Jonathan Boyar Just shifting gears a little to your process, you built a, a terrific long term track record dating back to the mid eighties. I’d love to hear about how you manage your client’s money. Someone came to you with 10 million and wanted to separately manage account or whatever your minimum is. How do you construct a, a portfolio for that client?

John Rogers, Jr. Right now? We have basically three different strategies at Ariel. We were sort of slow to diversify. So the answer is little different because we have our international global team in New York and that’s run by Rupa Bon. And she’s a expert in the, you know, international investing. We have our project black, which is a private equity business in New York city. That me started a year ago. And so it’s been nice to have our connection to the whole private equity world and working to build large minority companies through private equity. But the work that is, you know, near and dear to my heart has been the small and midcap value space that I’ve invested in these last 39 years. And when we started, we were one of the early people in the small and midcap value space. So we’re not many, you know, you had Ralph weer at the acorn funds and a few others that were doing that work, but it was really relatively rare.

John Rogers, Jr. So if you come to me with a million dollars or 10 million, what have you, and then find out whether that’s the money that you want in the stock market or not, or are you diversified outside of Ariel?
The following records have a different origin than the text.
First-principles data

crystal & symmetry & functional & mean interatomic distance between tin and its 3 nearest neighbouring atoms [Å] & mean interatomic distance between germanium and its 3 nearest neighbouring atoms [Å] \\
\hline
ordered Sn0.375Ge0.625Te & Cm & rev-vdW-DF2 & 3.017 & 2.813 \\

DFT results

Crystal & Case & Functional & Remark & Result \\
\hline
H-passivated Si(110) & reaction Ga(CH3)3(g) + H* → Ga(CH3)2* + CH4(g) (exchange with a surface group; the two bonds swap partners) at a surface Si atom, slab area 1.25 nm² per cell & transition-state theory on rev-vdW-DF2//r²SCAN+rVV10 & not checked against measurements & log10 of the barrier-crossing rate in s⁻¹ per vacant site from the gas phase at 400 °C and 1 Torr -6.3; log10 of the barrier-crossing rate in s⁻¹ per vacant site from the gas phase at 600 °C and 1 Torr -4.8; log10 of the barrier-crossing rate in s⁻¹ per vacant site from the gas phase at 800 °C and 1 Torr -3.7; log10 of the barrier-crossing rate in s⁻¹ per vacant site from the gas phase at 1000 °C and 1 Torr -3.0; log10 of the first-order rate constant in s⁻¹ for barrier crossing from the adsorbed state at 400 °C 2.9; log10 of the first-order rate constant in s⁻¹ for barrier crossing from the adsorbed state at 600 °C 4.9 \\
α-cristobalite SiO$_2$(101) at a single-silanol coverage of 4.9 groups/nm² & etch step (*O)Si(OH)3 + H2O(g) → *OH + Si(OH)4(g) (H2O breaking the last Si-O back bond, with a neighbouring group of the surface as the proton's relay; once the site has reacted with 2 H2O), supercell cross-section 1.63 nm² & transition-state theory on r²SCAN+rVV10 & this method missed its lab check on barriers & log₁₀ of the barrier-crossing rate (s⁻¹ per free site) from the gas phase at 250 °C and 1 Torr -7.2; log₁₀ of the barrier-crossing rate (s⁻¹ per free site) from the gas phase at 600 °C and 1 Torr -4.0; base-10 logarithm of the first-order rate constant in s⁻¹ for reaction of the adsorbed reactant at 25 °C -13.6; base-10 logarithm of the first-order rate constant in s⁻¹ for reaction of the adsorbed reactant at 250 °C -2.7; base-10 logarithm of the first-order rate constant in s⁻¹ for reaction of the adsorbed reactant at 600 °C 3.0 \\
(2×1) phase of H-covered Si(001) & reaction Si2H6(g) + H* → Si2H5* + H2(g) (exchange with a surface group; the molecule's Si atom gives one of its own H atoms to the leaving group, and takes the surface's) at a surface Ge atom next to Si, periodic surface cell, 2.36 nm² & transition-state theory on ωB97M-V//r²SCAN+rVV10 with a CCSD(T) cluster correction & not checked against measurements & log10 r (r in s⁻¹ per free site), from the gas phase at 1 Torr and 400 °C -11.0; log10 r (r in s⁻¹ per free site), from the gas phase at 1 Torr and 600 °C -7.5; log10 r (r in s⁻¹ per free site), from the gas phase at 1 Torr and 800 °C -5.3; log10 r (r in s⁻¹ per free site), from the gas phase at 1 Torr and 1000 °C -3.8; log₁₀ of the first-order rate constant for reaction from the adsorbed state, in s⁻¹, at 400 °C -3.6; log₁₀ of the first-order rate constant for reaction from the adsorbed state, in s⁻¹, at 600 °C 0.4 \\
Ge(001)-(2×1) with all other surface sites capped by Cl & reaction Ge2H6(g) → GeH3* + GeH3* (dissociative adsorption) at the two atoms of one dimer (bare Ge and bare Ge), periodic surface cell, 2.56 nm² & transition-state theory on RPBE//r²SCAN+rVV10 & r2SCAN+rVV10 missed its lab check on barriers; a lower path may exist & log10 r (r in s⁻¹ per free site), from the gas phase at 1 Torr and 300 °C -7.8; log10 r (r in s⁻¹ per free site), from the gas phase at 1 Torr and 400 °C -6.4; log10 r (r in s⁻¹ per free site), from the gas phase at 1 Torr and 500 °C -5.3 \\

Cause we are a specialist. We know we can’t handle someone’s entire portfolio. We’ll handle a, a portion that is focused on small and the midcap value if you’re talking with us. So the portion that you’re feel comfortable with, we will typically have that portfolio placed in roughly 35 names. You know, over the years we found that 30 to 40 stocks is kind of our sweet spot and we try to focus in relatively few industries. You know, we believe deeply in Charlie Munger’s point of view that, uh, this shouldn’t be like Noah’s arc where you own two of everything, you know, so we really do want to invest in what we understand and industries we like to read about and study and can get to know really, really well.

John Rogers, Jr. And so of course that means there’s gonna be more volatility relative to benchmark because we are benchmark agnostic. So it’s not only a concentrated portfolio, but it’s going to be concentrated in a relative fewer number of industries, which we think is the best way for us to manage money. Our turnover is gonna be typically 20% a year or on average. So it implies, we own the same stocks for five years, but we have stocks in the portfolio that have been there 10 years, 15 years or more sometimes we’ll trade around the names. Sometimes we’ll own it, that same name for, you know, just the long run without ever, you know, selling out of it completely. But we want people to know that when they invest with Ariel, what’s gonna be with that long term perspective and how we put together their portfolios. And, you know, and then just the final thing I would say is that we really do want to pound away to people that they really do have to look out over the horizon. There’s gonna be times with our approach being concentrated portfolios, you’re gonna underperform and you’re not gonna look smart versus the indexes. And you’ve gotta be comfortable with that and ask, letting customers know that maybe you want to add to your portfolios when we’ve gone through a rough spot in underperformed, our benchmarks,

Jonathan Boyar You’ve had some huge successes along the way. Do you have a percentage that you won’t put in an individual name or sector? Like if it gets too big, is there a cutoff point or will you, if you’re confident in the business kind of let things ride?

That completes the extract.